> _EXTRACT PROVIDED_:
-*-
The recent series of Terry stop cases have all focused on the point at which the encounter escalates from the first stage to the second. If a police officer searches someone (without the searchee’s consent) during a consensual encounter, then the courts will usually suppress any evidence thus found. In order to warrant any type of search, even a brief pat-down, the police must have some objective basis to do so.

Bandy’s first mistake was to choose his companions and his environs poorly. He and a companion went to a neighborhood in Newport News one afternoon and knocked on a door. When there was no answer, the two men walked away from the house, but not toward their car; they started strolling down the street.

I neglected to tell you three things about this neighborhood. First, the whole place is owned by the city housing authority, presumably to provide low-income housing. Second, the police regard it as a “high-drug, high-crime area.” (I didn’t make up this description; that’s what it says in the opinion.) And third, the authority has put up “No Trespassing” signs to ward off interlopers.
-*-
> _REQUIREMENT 1_:
Using the passage on Terry stops, answer these briefly.
(a) On what point have the recent Terry stop cases all focused?
(b) Where was the neighborhood in which Bandy and a companion knocked on a door?
(c) How do the police regard this neighborhood?
> _REQUIREMENT 2_: In one to three sentences, explain why the housing authority posted "No Trespassing" signs, according to the passage on Terry stops.
-*-
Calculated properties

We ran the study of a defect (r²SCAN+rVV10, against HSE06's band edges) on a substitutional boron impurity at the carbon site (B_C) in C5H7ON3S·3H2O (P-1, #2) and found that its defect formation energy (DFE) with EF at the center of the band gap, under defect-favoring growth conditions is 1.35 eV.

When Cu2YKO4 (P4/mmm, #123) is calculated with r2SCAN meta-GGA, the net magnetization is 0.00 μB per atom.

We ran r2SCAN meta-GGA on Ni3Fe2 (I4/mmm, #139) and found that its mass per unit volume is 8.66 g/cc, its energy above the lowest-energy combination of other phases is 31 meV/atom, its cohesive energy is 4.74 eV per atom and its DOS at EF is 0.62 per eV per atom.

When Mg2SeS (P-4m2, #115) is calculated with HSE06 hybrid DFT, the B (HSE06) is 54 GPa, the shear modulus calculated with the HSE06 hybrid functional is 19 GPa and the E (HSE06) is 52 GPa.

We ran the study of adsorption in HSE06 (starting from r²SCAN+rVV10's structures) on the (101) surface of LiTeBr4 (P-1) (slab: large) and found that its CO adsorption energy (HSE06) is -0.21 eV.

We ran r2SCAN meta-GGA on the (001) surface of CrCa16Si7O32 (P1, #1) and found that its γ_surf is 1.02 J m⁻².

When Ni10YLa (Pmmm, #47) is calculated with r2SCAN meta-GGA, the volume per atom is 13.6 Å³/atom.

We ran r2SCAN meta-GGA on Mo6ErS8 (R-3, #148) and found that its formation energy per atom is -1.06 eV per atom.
-*-
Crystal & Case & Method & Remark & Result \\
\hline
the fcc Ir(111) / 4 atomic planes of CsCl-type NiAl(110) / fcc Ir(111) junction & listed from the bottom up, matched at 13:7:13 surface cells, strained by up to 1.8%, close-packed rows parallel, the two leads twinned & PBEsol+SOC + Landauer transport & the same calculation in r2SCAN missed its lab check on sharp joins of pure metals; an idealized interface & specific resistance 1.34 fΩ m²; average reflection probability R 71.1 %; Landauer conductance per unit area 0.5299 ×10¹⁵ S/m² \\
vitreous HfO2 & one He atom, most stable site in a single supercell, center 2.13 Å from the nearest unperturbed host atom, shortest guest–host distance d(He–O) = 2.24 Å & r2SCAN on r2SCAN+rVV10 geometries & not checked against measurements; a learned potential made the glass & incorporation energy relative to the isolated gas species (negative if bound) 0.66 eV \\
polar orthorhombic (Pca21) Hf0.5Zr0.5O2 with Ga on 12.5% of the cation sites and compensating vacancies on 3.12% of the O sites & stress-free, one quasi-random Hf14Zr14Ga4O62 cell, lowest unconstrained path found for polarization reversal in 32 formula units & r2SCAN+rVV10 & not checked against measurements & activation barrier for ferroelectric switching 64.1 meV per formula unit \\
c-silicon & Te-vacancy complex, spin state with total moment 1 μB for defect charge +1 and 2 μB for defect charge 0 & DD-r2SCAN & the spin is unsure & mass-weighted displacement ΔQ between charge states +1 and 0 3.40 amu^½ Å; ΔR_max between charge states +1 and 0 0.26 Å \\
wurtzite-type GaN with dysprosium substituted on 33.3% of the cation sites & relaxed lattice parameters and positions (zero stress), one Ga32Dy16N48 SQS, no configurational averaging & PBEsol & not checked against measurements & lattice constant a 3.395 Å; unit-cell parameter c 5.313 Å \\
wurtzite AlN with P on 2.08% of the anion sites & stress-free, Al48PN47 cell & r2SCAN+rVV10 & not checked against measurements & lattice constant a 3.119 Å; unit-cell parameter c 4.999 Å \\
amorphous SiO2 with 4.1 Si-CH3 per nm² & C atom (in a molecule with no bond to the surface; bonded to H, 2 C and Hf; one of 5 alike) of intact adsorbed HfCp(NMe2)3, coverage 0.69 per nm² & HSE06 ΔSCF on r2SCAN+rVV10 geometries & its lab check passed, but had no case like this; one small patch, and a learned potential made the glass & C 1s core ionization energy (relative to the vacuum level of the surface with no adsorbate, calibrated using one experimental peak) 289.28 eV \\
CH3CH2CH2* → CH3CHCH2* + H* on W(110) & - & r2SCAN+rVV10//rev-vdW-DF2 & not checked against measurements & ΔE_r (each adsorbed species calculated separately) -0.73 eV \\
-*-
> _TASK SOLUTION 1_:
(a) The point at which the encounter escalates from the first stage to the second.
(b) In Newport News.
(c) As a "high-drug, high-crime area."

> _TASK SOLUTION 2_: The authority put up the signs to ward off interlopers.